After I looked up, “perfunctory,” I began wondering how many leaders struggle with this very issue – striking the balance between making employees feel appreciated and coming across as genuine.
So, how do you ensure that each compliment is well received?
- Be specific. “Thank you” is a very powerful phrase. But to make sure those words don’t lose their impact, try getting more specific. For example, you could say something like, “I really enjoy watching you lead Jeff; it’s clear he feels empowered by your mentoring,” or “You’ve got some mad skills with Excel, and I really appreciate you producing such a valuable slide for my meeting,” or even “Your passion for your work really shines through. I’m grateful to have you on my team.”
- Be authentic. If you’re not really feeling it, don’t say it. People can sense when your appreciation stems from an ulterior motive. Acknowledging or appreciating others is not about getting them to do something; rather, it’s about letting them know that what they’re doing is awesome.
- Acknowledge/appreciate yourself. It’s difficult to give others what you do not give to yourself. Take a few minutes alone each day to acknowledge your successes. This will help you learn to look for accomplishments and practice appreciating them.

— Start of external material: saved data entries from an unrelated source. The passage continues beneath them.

According to ML-r²SCAN+rVV10, non-crystalline antimony-tellurium-selenium (46 at.% Sb, 7 at.% Te and 47 at.% Se) (remark: a learned potential made the glass) has a volumetric mass density of 5.41 g cm⁻³. According to ML-r²SCAN+rVV10, amorphous Y53Fe47 oxide (remark: a learned potential made the glass) has a volumetric mass density of 5.20 g cm⁻³. At the ML-r²SCAN+rVV10 level, amorphous Ni61Si23Ti16 oxide (remark: a learned potential made the glass) shows a volumetric mass density of 4.24 g cm⁻³. According to ML-DFT-r2SCAN, amorphous cobalt-aluminum (77 at.% Co and 23 at.% Al) (remark: a learned potential made the glass) has a volumetric mass density of 7.44 g cm⁻³.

Machine-learning estimates for known or invented materials (not calculations).

| crystal | space group | functional | remark | result |
|---|---|---|---|---|
| glassy HfO₂–SiO₂–MgO–ZnO (50 mol% HfO₂, 30 mol% SiO₂, 13 mol% MgO, 7 mol% ZnO) | - | ML-r2SCAN+rVV10 | a learned potential made the glass | formation energy -3.30 eV/atom |
| C4S3Cl4 | P-1 | ML-r2SCAN+rVV10 | - | mean electron mass 3.5 electron masses |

Bi2MoO6 in C2
functional: ML-r2SCAN meta-GGA
bulk modulus K: 53 GPa

Ca6WO6F6 in R-3, (0001) surface
functional: ML-r2SCAN+rVV10
ionisation energy: 6.27 eV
Machine-learning estimates for real and hypothetical materials (not calculations):

## Sc₂Al₅B₂Au₇ (P2₁, No. 4)
ML-DFT (r2SCAN) results
ωp: 2.91 eV

## Sc₆Mn₁₂Zn₁₉Ga₆ (Cmm2, No. 35)
ML-DFT (r2SCAN) results
ωp: 1.91 eV

## Si₃As (I4/mmm, No. 139)
ML-DFT (r2SCAN) results
ωp: 3.71 eV

## ScTiAg (P4/nmm)
ML-DFT (r2SCAN) results
ωp: 2.91 eV

## TiMoGaC (P-6m2, No. 187)
ML-DFT (r2SCAN) results
ωp: 3.90 eV

## La5Pt2Ge (I4/mcm)
ML-DFT (r2SCAN) results
ωp: 2.13 eV

## VRh₅Ga₄ (Cmmm, No. 65)
ML-DFT (r2SCAN) results
ωp: 2.95 eV

## Ca4IrPd (C2/c)
ML-DFT (r2SCAN) results
ωp: 2.69 eV

## Ti₂AlTa (P6₃/mmc, No. 194)
ML-DFT (r2SCAN) results
Drude plasma frequency calculated with r2SCAN: 3.33 eV

## La₆Ni₇HRuO₂₅ (Pm, No. 6)
ML-r2SCAN+U results
ωp: 0.71 eV

## Ir₃Te₈ (R-3, No. 148)
ML-DFT (r2SCAN) results
ωp: 2.30 eV

## YZr₃TiPd₅Au₂ (Cmc2₁, No. 36)
ML-DFT (r2SCAN) results
ωp: 2.81 eV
# Surrogate-model predictions for real and hypothetical materials (not simulated directly)

| Crystal | Space group | System | Method | Surface energy [J/m²] |
|---|---|---|---|---|
| Ag13 Pd2(001) | P-1 | - | ML-r2SCAN | 1.0 |
| Pt3 Sn1(110) | Pm-3m | - | ML-r²SCAN+rVV10 | 1.9 |
| PrCo2B2 | I4/mmm | (211) surface | ML-r2SCAN | 2.1 |
| I1 P1 Pt3 Sn2(010) | Fdd2 | - | ML-r2SCAN | 0.3 |
| Lu1 Mg1 Pd1(30-32) | P-62m | - | ML-r2SCAN | 1.2 |
| Ca2 O4 Ti1(211) | Imma | - | ML-r2SCAN | 1.0 |
| Ba1 Ni3 Sr1(10-12) | P3m1 | - | ML-r2SCAN | 0.6 |
| SiOsSb3 | Pbcm | (100) surface | ML-r2SCAN | 0.9 |
| Sr7HfGe2N8 | P2221 | (101) surface | ML-r²SCAN+rVV10 | 1.0 |
| N1 Ti1 Zr1(111) | F-43m | - | ML-r2SCAN | 2.0 |
| Nb1 Pd4 Y1(11-22) | P63mc | - | ML-r2SCAN | 1.7 |
| Co1 In2 Pd1(130) | Cmcm | - | ML-r2SCAN | 1.0 |
| Hf1 Zn3(101) | P42/n | - | ML-r2SCAN | 1.5 |
| Nb4Ge3 | P2/m | (10-1) surface | ML-r2SCAN | 1.7 |
| BaUS3 | Pnma | (100) surface | ML-r2SCAN | 0.6 |
| Rh6 Sc5 Zr1(100) | Cmmm | - | ML-PBEsol | 1.7 |
| Ni2 Pt3(310) | I4/mmm | - | ML-r2SCAN | 1.9 |
| Ba15 F24 Mn1 O4(010) | Cm | - | ML-r2SCAN | 0.4 |
| Br1 Dy1 I3 In1(11-1) | P21/c | - | ML-r²SCAN+rVV10 | 0.2 |
| Lu2 O4 Zn1(012) | Fddd | - | ML-r2SCAN | 1.2 |
| ReRu2Zn | Cmcm | (001) surface | ML-r2SCAN | 2.3 |
| Br1 Cl4 La1(110) | C2/c | - | ML-r²SCAN+D4 | 0.1 |
| Ag1 Al3 Sr1(112) | I4mm | - | ML-r2SCAN | 0.9 |
| SbY2Te3 | P-4m2 | (211) surface | ML-r²SCAN+rVV10 | 0.7 |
# Output of a DFT surrogate for possibly hypothetical materials

Sc2NiPt3 (Pmm2); ML-r2SCAN; estimated energy band gap 0.00 eV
Values estimated by a neural network for real and hypothetical materials

* sodium(110) in contact with zirconium silicate (101) (zircon structure): ML-r2SCAN+rVV10 with HSE06 band edges n-type Schottky barrier height 1.65 eV
* TbYIn₁₀GaIr (P4/mmm): ML-DFT-r2SCAN plasma energy ħω_p 5.10 eV
* aluminum arsenide/InAlP (In content 87.5%), pseudomorphic on InP(110): ML-HSE06 + SOC (remark: this method failed a lab check) conduction band offset (In₀.₈₇₅Al₀.₁₂₅P relative to AlAs) -0.32 eV
* amorphous Ta52Ni48 oxide: ML-r2SCAN+rVV10 (remark: a learned potential made the glass) mass density (ρ) 7.30 g/cm^3
* Hf₇MoO₁₆ (P1), neutral point defect Vac_O, oxygen-rich environment: ML-DFT-r2SCAN E_f 5.57 eV
* glassy 31.6Ta₂O₅-43.4WO₃-25TiO₂ (mol%): ML-r2SCAN with HSE06's shift (remark: a learned potential made the glass; this method failed a lab check) predicted Tauc-plot optical bandgap 4.13 eV
* Ni host with Si solute at T = 600 K: ML-DFT-r2SCAN grain boundary segregation free energy -0.40 eV
* Ti₂ZrS (Pnma): ML-DFT-r2SCAN plasma energy ħω_p 2.04 eV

Estimates, from a fitted model

Columns: ML-estimated bulk modulus B [GPa]; ML-estimated Young's modulus [gigapascals]; ML-estimated Debye temperature θ_D [K]
VCeS4 is 57 60 270
NdCo2Si9 is 128 208 560
Si6Hg2 (P2_1/c) is 71 98 300
NbEr3Na4F18 is 48.8 64 330
CaCo4Sb12 is 92 131 290
Zn2MgO4 (I4_1/amd) is 149 153 520
TaC0.9212B0.0588 is 346 504 580
CoTe2O5 is 41.1 57 270
Cd3Na3P3H4O14 is 59 72 380
AlGd3O7 is 142 164 410
Cs5Au3O2 is 18.5 20.0 110
Zn0.96Ca0.009Ba0.021Pb0.01CO3 is 121 128 510
Dy4Bi2Te8S is 45.4 63 190
InCoNi (Fm-3m) is 142 144 290
CeC2Ir2Ge is 181 193 310
Ir2In2O7 is 224 214 400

Al32N16AsP15 (I-4), (102) surface by ML-DFT (r2SCAN) → surface energy σ 1.6 J m⁻²
EuCo2As2 (I4/mmm), (110) surface by ML-DFT (r2SCAN) → surface energy σ 1.0 J m⁻²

## (010)-oriented Mg₁₃RuTi₆F₄₀ surface (space group Aea2)
ML-r2SCAN+U results
E_surf: 0.70 J m⁻²

## Fd-3m Ge(100) on I-42d CuInTe2(001), fit 2
ML-r2SCAN+rVV10 with HSE06 band edges results
valence band lineup (Ge measured from CuInTe₂): 0.28 eV

## (13-3)-oriented Y₃Cu₂Bi₃O₁₀ surface (space group Cc)
ML-DFT-r2SCAN results
r²SCAN adsorption energy of H: -0.09 eV

## Nb₃Pt/In₂AsP (110) interface
ML-DFT-r2SCAN results
interfacial energy σ: 0.56 J m⁻²

## Ni₅O₄S (space group P6₃/mmc)
ML-r2SCAN, quasi-harmonic to first order results
average linear CTE at room temperature (r2SCAN): 11.3 ppm/°C

## amorphous SiAlMgSrON (17 at.% Si, 9.3 at.% Al, 9.3 at.% Mg, 4.9 at.% Sr, 54.1 at.% O and 5.4 at.% N)
ML-r2SCAN+rVV10 results
remark: a learned potential made the glass
density: 3.02 g/cm^3

## ZnPd₆Cu (space group P4/mmm), V_Zn⁰ defect, Zn-rich chemical potentials
ML-DFT-r2SCAN results
E_form: 2.47 eV

## hafnium digermanide/Ga₂AsP (001) interface
ML-DFT-r2SCAN results
interfacial energy σ: 0.25 J m⁻²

SiMgSrO$_{x}$ glass (Si:Mg:Sr = 69:23:8) by ML-HSE06 (remark: a learned potential made the glass) => predicted gap with tail states 5.51 eV
NaAlTeS [Pna2$_{1}$, #33] by ML-HSE06 => predicted band gap 3.69 eV
NaHg$_{2}$InTe$_{4}$ (001) [I$\bar{4}$2m, #121] by ML-r2SCAN+rVV10 => ionization energy 5.53 eV
Y$_{2}$TiAlN [P4/mmm, #123] by ML-r²SCAN => bulk modulus 105 GPa
InGaAs (In content 25%)/Al$_{0.125}$Ga$_{0.875}$As$_{0.5625}$Sb$_{0.4375}$ interface, pseudomorphic on In$_{0.25}$Ga$_{0.75}$Sb(110) by ML-HSE06 with spin–orbit coupling (remark: this method failed a lab check) => electron barrier from the first layer into the second 0.46 eV
KCdP$_{3}$O$_{9}$ [C2/c, #15], substitutional Li impurity at the Cd site, in the growth that favours it most by ML-r2SCAN with HSE06 band edges (remark: further charges may be stable) => formation energy with Fermi level in mid gap -0.08 eV
GaAs (110) (F$\bar{4}$3m)/Na$_{3}$OCl (100) (Pm$\bar{3}$m) heterojunction by ML-r2SCAN+rVV10 with HSE06 band edges => valence offset (film less substrate) 1.78 eV
TaZn$_{3}$Ge$_{2}$ [C2/m, #12] by ML-r2SCAN, quasi-harmonic to first order => mean linear thermal expansion at 300 K by r2SCAN 13.7 10⁻⁶/K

- CoB₄O₇ in P2₁/m: ML-r2SCAN+U and HSE06 optical dielectric constant 3.16
- CsRbIn2NbO5(AsO4) in P-1: ML-r2SCAN ion-clamped dielectric constant (r²SCAN) 3.10
- Bi2B8MoO7 in C2/c: ML-r2SCAN+U optical dielectric constant 6.65
- Ta₃InMgHgTl₂O₁₄ in P1̄: ML-r2SCAN ion-clamped dielectric constant (r²SCAN) 5.57
- BeMg₄Si₁₀O₂₅ in Ccc2: ML-r2SCAN optical dielectric constant 2.22
- CdPbS₂ in Pnma: ML-r2SCAN and r2SCAN+rVV10 optical dielectric constant 7.96
- Mn₂SiCaO₆ in R3: ML-HSE06 optical dielectric constant 5.33
- YO(NO3) in Pcca: ML-r2SCAN0 optical dielectric constant 2.94
- FeInNa₂TeO₄F₅ in P2₁/m: ML-HSE06 optical dielectric constant 2.67
- BiSeI in Pnma: ML-HSE06 optical dielectric constant 9.1
- YMg6CoCu3O12 in Ima2: ML-HSE06 optical dielectric constant 4.02
- Mo₄Gd₄SiO₂₀ in I4₁/a: ML-HSE06, on the structure from r2SCAN optical dielectric constant 3.92
- CdCa₃O₄ in R3̄m: ML-r2SCAN optical dielectric constant 3.87
- Ca3B2O6 in R-3: ML-r2SCAN ion-clamped dielectric constant (r²SCAN) 2.93
- SnLi₂O₃ in C2/c: ML-r2SCAN ion-clamped dielectric constant (r²SCAN) 3.48
- Mn₅Sr₆O₁₆ in Cmce: ML-r2SCAN+U and HSE06 optical dielectric constant 4.60
- Fe₈Zn₃CuO₁₆ in C2: ML-HSE06 optical dielectric constant 4.87
- TaBiCa₂O₆ in Pc: ML-r2SCANh optical dielectric constant 4.36
- CdBeSe2 in I-42d: ML-r2SCANh optical dielectric constant 5.92
- GaZn₃B₆AsO₁₂ in R3m: ML-HSE06 optical dielectric constant 3.43
- BaV2S4 in I4/mmm: ML-r2SCAN optical dielectric constant 9.4
- As₂Te₃ in P2₁/c: ML-r2SCAN and r2SCAN+rVV10 optical dielectric constant 14.2
- ULi₇O₆ in R3: ML-r2SCAN+U and HSE06 optical dielectric constant 3.21
- PdAg₂Li₂BaF₁₆ in P1: ML-HSE06 optical dielectric constant 2.92
- C₄H₅LiO₂ in C2/c: ML-HSE06 optical dielectric constant 2.50
- NiO₆ in C2/c: ML-HSE06 optical dielectric constant 3.47
- AsNO₅ in P2₁2₁2₁: ML-r2SCAN optical dielectric constant 3.04
- Hg₂CuGaAs₃Cl₅ in C2/c: ML-r2SCAN optical dielectric constant 5.64
- NaBiSiS4 in P4/nnc: ML-HSE06 optical dielectric constant 6.02
- TiK₂F₆ in P6₃mc: ML-HSE06 optical dielectric constant 2.11
- TlFeP₂O₈ in C2/m: ML-HSE06 optical dielectric constant 3.52
- V₂PbSrO₇ in Cc: ML-r2SCAN ion-clamped dielectric constant (r²SCAN) 4.15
# Learned estimates of DFT results for known or invented materials

Crystal	Functional	Remark	Work of separation [J m⁻²]
film of Rb2PbCl6(110) on rhombohedral Al2O3(01-12), coincidence cell 2	ML-r2SCAN+rVV10	this method failed a lab check	0.45
film of Co2Si(100) on Te2O5(001)	ML-r2SCAN+rVV10	this method failed a lab check	2.18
Q: What does ML-r2SCAN give for LaSc7In8Au24 (P-6, No. 174)?
A: The DOS at the Fermi level is 0.40 per eV per atom.

Task: estimate the ML-r2SCAN result for Ba6In12Ga4Ni7Pt2 (Cm).
Answer: DOS at the Fermi level 0.50 per eV per atom

Q: What does ML-r2SCAN give for La5Rh3 (P-1, No. 2)?
A: The DOS at the Fermi level is 0.8 per eV per atom.

Task: estimate the ML-r2SCAN result for CaY2Au4Sn (R-3m, No. 166).
Answer: DOS at the Fermi level 0.37 per eV per atom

# Neural-network predictions for materials that may not exist

Formula  Method  Remark  W_sep [J m⁻²]
Ta3N5(110)/MnGa(001) interface  ML-r²SCAN+rVV10  this method failed a lab check  2.45
Nb3Ge(111)/CaS(100) interface  ML-r²SCAN+rVV10  this method failed a lab check  1.37
P63/mmc YSF(0001) on C2/m CuNbO3(110)  ML-r²SCAN+rVV10  this method failed a lab check  1.12
ZrCoBi(110)/MgPd(110) interface  ML-r²SCAN+rVV10  this method failed a lab check  2.60
KH(100)/ZrSi2(010) interface  ML-r²SCAN+rVV10  this method failed a lab check  1.29
P63mc ZnO(0001)A on R3m InGaZnO4(11-20)  ML-r²SCAN+rVV10  this method failed a lab check  1.85
PtSn(10-10)/SnO2(110) interface, lattice match 4  ML-r²SCAN+rVV10  this method failed a lab check  1.29
P63/mmc CuScO2(11-20) on F-43m GaAs(110)  ML-r²SCAN+rVV10  this method failed a lab check  0.84
Ba2OTe(001)/monoclinic ZrO2(110) interface  ML-r²SCAN+rVV10  this method failed a lab check  0.70
Co2MnGe(110)/monoclinic HfZrO4(102) [ferroelectric hafnia (210)] interface  ML-r²SCAN+rVV10  this method failed a lab check  1.44
CuAu3(111)/CaF2(111) interface  ML-r²SCAN+rVV10  this method failed a lab check  0.45
P63/mmc Ti3SiC2(0001) on P-6m2 WC(10-10)  ML-r²SCAN+rVV10  this method failed a lab check  5.94
AuSn4(010)/Mo(100) interface  ML-r²SCAN+rVV10  this method failed a lab check  3.17
BeSe(110)/Sr2NBr(10-14) interface  ML-r²SCAN+rVV10  this method failed a lab check  0.63
TiSi2(001) [Fddd]/AlTi4N3(0001) interface  ML-r²SCAN+rVV10  this method failed a lab check  4.65
Ni5Ge3(100)/B6As(01-12) interface  ML-r²SCAN+rVV10  this method failed a lab check  3.13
Learned estimates of DFT results for possibly hypothetical materials

Task: estimate the ML-DFT (r2SCAN) result for HfN4Sc4(110) surface (C2/m, #12).
Answer: surface energy per unit area 2.0 J m⁻²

Compound, Space group, Case, Theory, Remark, Result
Bi3Co3O11, "Pn-3, #201", -, ML-r2SCAN, -, modulus of rigidity 89 GPa
Pnma NiSi(011) on P42/nmc HfO2(101), -, -, ML-r2SCAN+rVV10, this method failed a lab check, separation work 1.46 J/m2
ordered Mg0.8Zn0.2Se, "R3m, #160", -, ML-r2SCAN and HSE06, -, electronic part of the relative permittivity (ε_el) 4.55
Zr6Sn7O26, "C2/c, #15", -, "ML-HSE06, on the structure from r2SCAN", -, high-frequency dielectric constant (HSE06) 4.15
Gd2NiRh, "Pmc21, #26", "Ni–Rh exchange defect, charge: 0", ML-r2SCAN, -, formation energy of a pair of neighbouring anti-site defects 0.18 eV
NaUCl6, C2/m, -, ML-r2SCAN+rVV10, -, conduction-band effective mass 9.9 m_e
(001) CaCN2 surface, "Pnma, #62", -, ML-r2SCAN+rVV10, -, ionization energy 5.55 eV
Sb2Se3 (100) [Pnma]/SrTiN2 (001) [P4/nmm], -, -, ML-r2SCAN+rVV10 with HSE06 band edges, -, valence band offset ΔE_v (positive if lower in SrTiN2) -0.99 eV
BaPb4Cl10, R-3m, -, ML-HSE06, -, predicted VBM–CBM gap 4.48 eV
Bi(0001) on AlF3(01−12) (rhombohedral trifluoride structure), -, -, ML-r2SCAN+rVV10, this method failed a lab check, ideal work of separation (W_sep) 0.23 J/m2
B in Ti at 600 K, -, -, ML-r2SCAN, -, free energy change per solute atom on segregation from the bulk to grain boundaries -0.38 eV
amorphous Sc62Ni38 oxynitride with 45% N, -, -, ML-r2SCAN+rVV10, a learned potential made the glass, formation energy per atom -2.20 eV atom⁻¹
Fe (110) on top of Sr2TiO4 (001), -, -, ML-r2SCAN+rVV10 with HSE06 band edges, -, electron injection barrier 0.04 eV
Ga2Al2As2O9, Pbam, Ge on As's site, ML-r2SCAN with HSE06 band edges, further charges may be stable, acceptor level (-1/0) above E_v 2.18 eV
Ag2InF8, C2/m, -, ML-PBEsol+U, without LO-TO splitting, highest-frequency Γ mode without LO–TO splitting 536 cm⁻¹
Si0.125Ge0.875/Si0.21875Ge0.78125 on Si0.5Ge0.5(001), -, -, ML-HSE06 with spin–orbit coupling, this method failed a lab check, valence band offset ΔE_v (positive if lower in Si0.21875Ge0.78125) 0.10 eV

Values estimated by a neural network for known or invented materials (not simulated directly).

| Compound | Space group | Case | Method | Energy to exchange two nearby atoms [eV] |
|---|---|---|---|---|
| PdSn6Bi2 | P-62m | Pd and Sn on each other's sites, charge: 0 | ML-DFT-r2SCAN | 0.9 |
ML estimates for materials that may not exist (not simulated directly).

According to ML-HSE06, YSb (Pm-3m) has an estimated band gap of 0.0 eV.

At the ML-r2SCAN level, Li7AmO6 (R3) shows an energy of formation of -2.2 eV/atom.

According to ML-r2SCAN, Cs4UO2(CO3)3 (C2/c) has an estimated band gap of 2.4 eV.

At the ML-r2SCAN+rVV10 level, cubic LaSn3(100) deposited on rock-salt LiF(100) (remark: this method failed a lab check) shows a work of separation of 0.3 J/m².

At the ML-r2SCAN+rVV10 with HSE06 band edges level, single-layer PtTe2 on a Sc(10-10) electrode (remark: this method failed a lab check) shows an electron barrier of 1.3 eV.

According to ML-r2SCAN, the (001) surface of VLa4 (I4/mmm) has a work function of 2.7 eV.

At the ML-r2SCAN level, CaCu3O(TaO4)3 (P2_1/m) shows an estimated band gap of 0.4 eV.

According to ML-r2SCAN+rVV10, hexagonal CuScO2(11-20) deposited on cubic LiCl(100) (remark: this method failed a lab check) has a work of separation of 0.7 J/m².

At the ML-r2SCAN+rVV10 with HSE06 band edges level, cubic LiCl(100) grown on rock-salt KF(100), fit 2 shows a valence offset (film less substrate) of 1.3 eV.

According to ML-r2SCAN+U, Cs2MnSiO4 (Cmc21) has a mean electron mass of 0.4 m_e.

According to an ML model of a dielectric-dependent hybrid + spin-orbit coupling, a β-Al1.25In0.5Ga0.25O3/β-Al0.5In0.25Ga1.25O3 heterostructure, (010) orientation, at the in-plane lattice constant of β-Al1.25Ga0.75O3 (remark: this method failed a lab check) has an electron barrier from the first layer into the second of -0.1 eV.

According to an ML model of the study of adsorption in HSE06+D4 (starting from r2SCAN's structures), the (110) facet of HfSi2O6 (C2/c) has an adsorption energy of H by HSE06+D4 of 1.5 eV.

At the ML-r2SCAN level, a Ti3AlC2 contact on AlGaN2(000-1) shows an interface energy of -2.4 J/m².

At the ML-HSE06 level, Cs6PtGa4S10 (C2/m) shows an estimated band gap of 3.2 eV.

At the ML-r2SCAN level, a Pt3Sn contact on InGaAs2(001) shows an interface energy of 0.4 J/m².

According to ML-r2SCAN, PdTe2 on BAs(001) has an interface energy of 0.6 J/m².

# Values estimated by a neural network for known or invented materials (not first-principles results)

Crystal	Symmetry	Case	Functional	Remark	Result
Sb	R-3m	isolated Ir impurity	ML-r2SCAN+rVV10	-	solution energy referenced to the solute's elemental chemical potential 0.82 eV
Zn2Si2As3P	C2	Rh on Zn's site, in the growth that favours it most	ML-r2SCAN with HSE06 band edges	further charges may be stable	defect formation energy at mid-gap 1.98 eV
SB4	Pnnm	-	ML-DFT-r2SCAN	-	average linear thermal expansion coefficient at 300 K 4.1 10⁻⁶/K
amorphous Si66Sr34 oxynitride with 19% N	-	-	ML-DFT-HSE06	a learned potential made the glass	predicted bandgap energy with band tails included 4.42 eV
Sc	P6_3/mmc	isolated Nb impurity	ML-DFT-r2SCAN	-	solution energy referenced to the solute's elemental chemical potential 0.76 eV
IrSbS	Pbca	Mg(i) center, growth conditions giving the lowest defect formation energy	ML-r2SCAN with HSE06 band edges	further charges may be stable	defect formation energy at mid-gap 3.12 eV
Al8Re9Si10	Pmm2	-	ML-DFT-r2SCAN	-	Drude plasma energy ħΩ_p 2.17 eV
C5H13As3O5	P21	-	ML-r2SCAN+rVV10	-	modulus of rigidity 6.8 GPa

Approximate values from a learned model:

ML-DFT-r2SCAN gives orthorhombic ScHf2Ag9 (Pmmm) a predicted band gap of 0.00 eV.

ML-r²SCAN+rVV10 gives the orthorhombic Sc5Ir4Se(001) surface (Immm) a work function of 4.26 eV.

ML-DFT-r2SCAN predicts that a neutral Ti vacancy in TiAuP (Pm) (Ti-rich) has a formation energy of 2.95 eV.

ML-DFT-r2SCAN predicts that tetragonal NdYSc2O6 (I-4m2) (remark: without LO-TO splitting) has a highest zone-center phonon frequency of 666 cm-1.

ML-r²SCAN with HSE06 band edges gives a VPt2 contact on β-Ga2O3(100) (remark: this method failed a lab check) an electron barrier of 0.63 eV.

ML-DFT-r2SCAN predicts that monoclinic Y2GaNiHPd (P21/m) has a phonon-limited resistivity at 300 K of 46.2 μΩ cm.

ML-DFT-r2SCAN gives hexagonal Ti9Mn2B6OsC9 (P63/mmc) a bulk modulus of 266 GPa.

ML-r²SCAN+rVV10 with HSE06 band edges predicts that Ag_Cu in monoclinic Cu2InGaTe2Se2 (C2) (remark: further charges may be stable) has a transition level above valence band (+1/0) of 0.01 eV.

ML-r²SCAN and HSE06 predicts that cubic La3Ga3Sb2O12 (Ia-3d) has a static dielectric constant of 22.6.

ML-DFT-r2SCAN predicts that cubic Th16Pd17In15 (I-43m) has a shear modulus of 35.4 GPa.

ML-DFT-r2SCAN predicts that tetragonal AlIn9Si2W22 (P4/nmm) has a predicted band gap of 0.00 eV.

ML-DFT-HSE06 gives the tetragonal Sr3Tb2O5Cl2(001) surface (I4/mmm) (from the bulk band edges) (remark: 4f levels left out) an ionization energy of 6.80 eV.

ML-DFT-HSE06 predicts that tetragonal SrTi4Sn3O12 (I4mm) has a predicted band gap of 2.26 eV.

ML-r²SCAN+rVV10 with HSE06 band edges predicts that P-3m1 CaZn2As2(0001) on P212121 BaSiO3(001) has a valence offset (film less substrate) of 3.87 eV.

ML-r²SCAN+rVV10 gives a film of Co(0001) on Mo-ended Mo2B(001) (remark: this method failed a lab check) a work of separation of 5.02 J/m².

ML-DFT-PBEsol gives the monoclinic Hf2TaCu2(001) surface (C2/m) a work function of 4.36 eV.

ML-DFT-HSE06 gives monoclinic Mg2RuCl6 (C2/m) a predicted band gap of 3.54 eV.

ML-DFT-r2SCAN gives NaMgH3 (P63/mmc) a hole mass of 0.88 m_e.

ML-HSE06 + spin-orbit coupling predicts that In0.8125Ga0.1875As0.3125P0.6875/In0.8125Ga0.1875As on InP(001) (remark: this method failed a lab check) has an electron barrier from the first layer into the second of -0.33 eV.

ML-r²SCAN with hybrid band edges predicts that the 4H-SiC–La0.8Ba0.2O1.02N0.25 interface (remark: a learned potential made the glass; this method failed a lab check) has an electron barrier of -0.42 eV.

ML-DFT-r2SCAN gives trigonal Ir2ZnAl2 (P-3m1) a plasma energy in r2SCAN of 5.98 eV.

ML-r²SCAN+rVV10 on a learned potential's paths predicts that interstitial S (S_i) diffusion in rhombohedral LaSnAsS (R3m) (path: the easiest) has a migration barrier of 0.67 eV.

ML-DFT-PBEsol predicts that tetragonal Ca2Co4Ge3P (P4mm) has a predicted band gap of 0.00 eV.

ML-DFT-r2SCAN predicts that a ScCu2Ga contact on diamond(111) has an interface energy of 2.70 J/m².

ML-GW (G0W0 from r²SCAN) predicts that tetragonal Ca3Ce2O7 (I4/mmm) has a predicted band gap of 4.43 eV.

ML-r²SCAN with HSE06 band edges gives F_O in tetragonal BaLa2ZnO5 (I4/mcm) (remark: further charges may be stable) a transition level above valence band (+1/0) of 4.61 eV.

ML-r²SCAN+rVV10 gives orthorhombic Sc4ThSe2 (Cmcm) a bulk modulus of 79 GPa.

ML-DFT-r2SCAN predicts that the Fe_La + La_Fe antisite pair in triclinic AcLaFe2O6 (P1) (charge: 0) has an energy to exchange two nearby atoms of 3.24 eV.

ML-DFT-r2SCAN gives the (111) surface of Hg4GeS6 (Cc) an ionization energy of 5.91 eV.

ML-r²SCAN+rVV10 predicts that amorphous Ga51Sn21In15Zn13 oxide (remark: a learned potential made the glass) has a Young's modulus of 117 GPa.

ML-r²SCAN+rVV10 predicts that tetragonal SrPuH2Cl8 (I4/mcm) has a mean electron effective mass of 28 m_e.

ML-r²SCAN+rVV10 gives the monoclinic K3Sr2NpSe6(10-1) surface (C2/m) an ionization energy of 4.43 eV.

Mg2CuBi in Pmm2
functional: ML-r2SCAN
cohesive energy: 2.47 eV/atom

Sr5Ga5Cu4Ag6 in Pna21
functional: ML-r2SCAN
cohesive energy: 3.08 eV/atom

Na2YInI6 in R3
functional: ML-r2SCAN+rVV10
cohesive energy: 3.08 eV/atom

Co2MnAl in P4/mmm
functional: ML-r2SCAN
cohesive energy: 4.42 eV/atom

The vast majority of us were never shown how to appreciate and validate others, for fear of giving them a “big head.” Yet, it is an incredibly effective leadership tool for increasing productivity, engagement and retention…you know, all the good things we want from our teams.
So, yes, you can overdo inauthentic appreciation. But specific words of genuine admiration and gratitude never lose their value. And the more consistent you are with this type of leadership, the better results you’ll see…both in how you feel and how they respond.